Posted by Myckyee at 7:00 AM
I was only vaguely aware of the siege of Leningrad and the role it played in the Second World War and, considering how the this event affected millions of people, that’s a shame.
Helen Dunmore's The Siege follows Anna and her family as the rumour and then reality of war begins to affect them. Along with her family, Anna struggles to survive a harsh winter with no food, heat or running water. Leningrad is surrounded by the Germans and the only available route to bring in supplies is being constantly bombarded by enemy planes. People are dying where they drop in their search for food and fuel.

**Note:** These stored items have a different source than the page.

ML-r2SCAN predicts that orthorhombic Ni2 Si1 Ta1 (Pmc2₁) has a plasma energy ħω_p of 2.62 eV.
ML-r2SCAN gives orthorhombic Nb36 Pt1 Si23 (Pmm2) a plasma energy ħω_p of 2.25 eV.
ML-r2SCAN gives V_{Se}⁰ in tetragonal ordered CdTe₀.₅Se₀.₅ (I4̄2d) (Se-rich) an E_f of 3.00 eV.
ML-r2SCAN predicts that TiBe in contact with a-HfO₂, with 2 O/nm² at the interface (remark: a learned potential made the glass; this method failed a lab check) has an effective work function (EWF) of 3.65 eV.
ML-r²SCAN+rVV10 gives Fm-3m HfC(100) on P21/c Sr2B2O5(001) (remark: this method failed a lab check) a work of separation of 0.94 J/m^2.
ML-r²SCAN+rVV10 gives the (101) surface of Mg2Cd2TeS3 (C2) an ionization energy of 6.20 eV.
ML-r2SCAN gives Cr as a dilute alloying solute in bct In a solution energy referenced to the solute's elemental chemical potential of 0.83 eV.
an ML model of a learned potential predicts that amorphous Ge14Ga32S54 has a dens. of 3.46 g cm⁻³.
ML-r²SCAN+rVV10 with HSE06 band edges predicts that Y₂SiO₅ (201̄) [C2/c] on top of MgGeAs₂ (110) [I4̄2d] has a VBO (Y₂SiO₅ relative to MgGeAs₂) of -3.34 eV.
ML-r2SCAN predicts that triclinic S2 Sb1 Te1 (P1) has a r2SCAN-calculated ε_inf of 9.6.
ML-r²SCANh predicts that tetragonal Cl1 Lu1 O4 Sb2 (P4/mmm) has a predicted bandgap of 1.93 eV.
ML-r2SCAN gives monoclinic Ga6 O6 Se6 W1 (Pc) an ion-clamped dielectric constant of 5.27.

I found this book both difficult to read and compelling. The story moves you along and you’re involved in the lives of the characters even before you realize it. The suffering comes alive on the page and that’s when it was the most difficult to get through. The hope that crops up here and there made up the compelling parts. I think the author did a remarkable job conveying what it must’ve been like to live through and survive such a nightmare. When I did my own bit of research about the siege it was I discovered the story of an eleven year old girl who wrote in her diary whenever a member of her family died and, in less than a year, they all were. This girl’s story is mntioned in the book. I could not remotely know what it would be like to be in that child’s shoes, but I think that The Siege goes a long way in portraying it.
The writing is sparse, straight to the point, but wholly descriptive. I could picture the frost in people’s eyelashes and see their breath in the cold air and feel the hunger in their stomachs. Little pieces of humanity stand out glowingly so that the reader is full of hope along with the characters.
It would be difficult to say that I really loved this book because of the subject matter – it’s obviously not a happy story and I do like happy stories. Nevertheless, I’m so glad I read it. It’s an important part of history that I didn’t know much about and it’s good to know that books like this can impart the stories of the people who lived through crises and have not been forgotten. I can’t recommend this book highly enough.